While attempting to verify a photograph of the 1940 St. John’s High School football team, I accidentally opened the wrong yearbook and came across this “Class Prophecy” in St. John’s Echoes, 1930:

“Taddy James, as “The Lady Champ Golfer,” will go on an extended vamoose to Africa, where she will have plenty of space and caddies to satisfy her wants.”

It embarrasses me to admit how much time over the last week I’ve spent thinking about Taddy James and her “extended vamoose to Africa.”  For days now, I’ve had visions of Taddy riding a camel through the Serengeti, her golf clubs slung over the beast’s hump. . .Taddy seeking shelter from the oppressive heat under the shade of an Acacia tree. . .Taddy drinking deeply from a canteen. . .Taddy grabbing a pitching wedge and hitting a few balls, while wildebeests and zebras roam freely in the plains below. . .

Sue Flinn James, 1930

From St. John’s Echoes, 1930. Sue Flinn James picture and description above.

Wanting to know more about Taddy James, I continued thumbing through the pages of St. John’s Echoes.  The graduating class of 1930 was a small one, so it didn’t take long before I discovered Taddy’s real name: Sue Flinn James.  According to her peers, James was a “real live-wire” and a “square-shooter” with “a ready grin.”  Charmed by those delightfully out-of-use expressions, I studied James’s picture at the top of the page, a black-and-white headshot of a lovely young woman.  Short, dark hair parted to the right.  Intelligent eyes.  Upturned mouth forming an almost-grin.  Is she amused by a private joke? I thought.  Annoyed by the camera lens? Anxious about sitting still for the photographer?

The picture, along with the Class Prophecy, made me want to know more about Sue Flinn James, or, as her peers knew her, Taddy.

** *

According to EverydayFamily.com, Taddy is a male name meaning “courageous” and “one who praises.”  The name Taddy has a numerology value of 5, which, in numerological terms, means the following: action, restlessness, and experience.

Armed with this dubious information, I went back to the yearbook and scanned the list of accomplishments underneath the name Sue Flinn James.  Censor Lanier Literary Society, ’24. . . Poetry prize, ’29. . . President Poetry Society, ’30.

Poetry.

Taddy liked poetry.

In my younger and more cynical days, I had an aversion to poetry that bordered on phobia.  As an arrogant English major looking to write the Great American Novel, I scoffed at Wordsworth, Keats, and Tennyson, wondering what these so-called geniuses did with the other twenty-three hours in the day after composing a three-stanza poem about leaves in trees.  But now, as I watch my son’s fourth birthday rapidly approaching, and I push hard at forty years on this planet, my views on poetry have softened.  In fact, I now keep a manila folder filled with printouts of poems that have moved me in some way, and my latest addition is “Youth Song,” a poem by Sue Flinn James I found in St.
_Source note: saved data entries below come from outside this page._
- Li$_{4}$OCl$_{2}$ (space group I4/mmm): r2SCAN ρ$_{calc}$ 2.062 g/cm^3, mean nearest-neighbour (NN) spacing 2.077 Å, a-axis length 3.806 Å, c lattice constant 12.75 Å, ⟨d⟩ from the Cl site to its 9 NNs 2.689 Å
- MgAu2ZnIn (space group P3m1): r2SCAN ρ$_{calc}$ 10.21 g/cm^3, mean nearest-neighbour (NN) spacing 2.679 Å, a-axis length 4.547 Å, c lattice constant 5.437 Å, ⟨d⟩ from the In site to its 11 NNs 3.024 Å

[optB88-vdW] ordered Hf₀.₅Zr₀.₅SnO₄ (Pmmm): cell volume per atom = 13 Å^3/atom
[PBEsol] ordered Cd₀.₅Zn₀.₅S (R3m): cell volume per atom = 22 Å^3/atom
[PBEsol] cubic barium zirconate (Pm3̄m), ε_biax = -1% in the (111) plane: cell volume per atom = 14 Å^3/atom [experiment: unstrained BaZrO3 (Pm-3m): volume = 14.73 Å³/atom (diffraction)]
[PBE+rVV10L] fcc iron: cell volume per atom = 10 Å^3/atom [experiment: volume = 11.58 Å³/atom (diffraction)]
[r²SCAN] ordered ZnSn₀.₅Ge₀.₅O₃ (C2/m), -2% [001] uniaxial strain: cell volume per atom = 11 Å^3/atom
[PBEsol] Y₃ScCu₄ (Im3̄m): cell volume per atom = 19 Å^3/atom
[PBE] Y₃NiAlS₇ (P6₃), ferromagnetically ordered: cell volume per atom = 20 Å^3/atom
[r²SCAN] ThSi (P63/mmc), +1.5% uniaxial strain along [0001]: cell volume per atom = 34 Å^3/atom [experiment: unstrained ThSi (Pnma): volume = 24.08 Å³/atom (diffraction)]
[PBEsol] MgCdZnO₃ (P3m1), ε_biax = -0.5% in the (0001) plane: cell volume per atom = 13 Å^3/atom
[PBEsol] wolframite-type scandium niobate: cell volume per atom = 12 Å^3/atom
[PET-OMat-S (machine-learned potential)] LaBi₂ (Cmce): cell volume per atom = 34 Å^3/atom
[PET-OMat-S (machine-learned potential)] HfTiSi2 (P21/m): cell volume per atom = 16 Å^3/atom
[r²SCAN] ScPb2TaO6 (Amm2), -2% biaxial strain in the (001) plane: cell volume per atom = 13 Å^3/atom
[MACE-MPA-0 (machine-learned potential)] LaLuSc₂O₆ (P3̄m1): cell volume per atom = 14 Å^3/atom
[PBE] RbO₃Br (R3m): cell volume per atom = 20 Å^3/atom
[r²SCAN] CdBe₂Ge₂ (P4/nmm): cell volume per atom = 16 Å^3/atom
[PET-OMat-S+D3(BJ) (machine-learned potential)] ordered Mg₀.₇₅Zn₀.₂₅O (R3̄m), ε_biax = -1.5% in the (101̄0) plane: cell volume per atom = 9 Å^3/atom
[PBE] CuPt-ordered Ga₀.₅In₀.₅Sb: cell volume per atom = 34 Å^3/atom
[PET-OMat-S (machine-learned potential)] PbZnTe₂ (R3̄m), 4 GPa: cell volume per atom = 27 Å^3/atom
[PBEsol] ordered HgS₀.₅Se₀.₅ (R3m) (remark: doubtful): cell volume per atom = 27 Å^3/atom
[BLYP] MgCd2SeTe2 (P3m1), -1.6% uniaxial strain along [1-100]: cell volume per atom = 35 Å^3/atom
[SevenNet-l3i5 (machine-learned potential)] Sr2TeSeO6 (Pm): cell volume per atom = 17 Å^3/atom
[WC] half-Heusler ScNiSb: cell volume per atom = 18 Å^3/atom
[PBE] WRh₃ (P6₃/mmc), ε_biax = -1% in the (0001) plane: cell volume per atom = 14 Å^3/atom [experiment: unstrained WRh3 (P63/mmc): volume = 14.00 Å³/atom (diffraction)]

According to r²SCAN, Cu6GeWSe8 (space group F-43m, cubic) (remark: doubtful: the gap is so narrow that the bands may be inverted) has a hole effective mass m_h* harmonically averaged over directions of 0.229 m₀.
According to rMS-RPBEl, LiAg2SbSe4 (space group I-42m, tetragonal) (remark: doubtful: the gap is so narrow that the bands may be inverted) has a hole effective mass m_h* harmonically averaged over directions of 0.205 m₀.
According to DFT-LDA, S (space group C2/c) (+3% shear strain between [010] and [001]) has a hole effective mass m_h* harmonically averaged over directions of 0.305 m₀, an E(ε) − E(0) of 0.983 meV atom⁻¹ and a τ_shear of 0.484 GPa.
At the AM05 level, Sr2TeSe2 (space group I4/mmm, tetragonal) (under 2 GPa pressure) shows a hole effective mass m_h* harmonically averaged over directions of 0.483 m₀.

{"compound": "B2 PdMn", "space_group": "Pm-3m, #221", "system": "(110) biaxial strain, ε∥ = +3%, ε⊥ = 0", "method": "PBEsol", "net moment [μB/atom]": 0.00}
{"compound": "MnFe7", "space_group": "Cmmm, #65", "system": "-0.5% (010) biaxial strain", "method": "PBEsol", "net moment [μB/atom]": 1.95}
{"compound": "hcp Co", "system": "under 6 GPa pressure", "method": "WC", "net moment [μB/atom]": 1.55, "expt.": "Co (P63/mmc) at ambient pressure: saturation moment per atom 1.716 μB"}
{"compound": "MnFe5Sn2Ge2", "space_group": "Cm, #8", "method": "r2SCAN", "net moment [μB/atom]": 1.43}
{"compound": "BaSrMn2O5", "space_group": "Pmc21, #26", "system": "ferromagnetic (010) planes stacked antiferromagnetically", "method": "PBE", "net moment [μB/atom]": 0.00}
{"compound": "CdMn6CrO12", "space_group": "R-3, #148", "method": "r2SCAN", "net moment [μB/atom]": 1.30}
{"compound": "Co5Pd3Si2Ge2", "space_group": "Pmm2", "method": "AM05", "net moment [μB/atom]": 0.13}
{"compound": "CoIr2", "space_group": "P-3m1, #164", "system": "(0001) biaxial strain, ε∥ = +3%, ε⊥ = 0", "method": "PBE", "net moment [μB/atom]": 0.57}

John’s Echoes, 1930:

St. John's, 1930, prize poem,

This simple yet affecting poem reminded me that youth, despite the cynical old adage, is not wasted on the young anymore than wisdom is wasted on the old.  I love that Taddy, at eighteen, is preoccupied with “spring” and “soaring blue” and “freedom,” but that she also has a keen understanding of the all-too-quick passage of time.  How rare for a teenager to have enthusiasm and perspective.  How heart-breaking that she grasps the beautifully cruel way that “life will bind” and “youth—can die.”

When I read those words (and I’ve read them many times now), I am confident that youth was definitely not wasted on Sue Flinn James.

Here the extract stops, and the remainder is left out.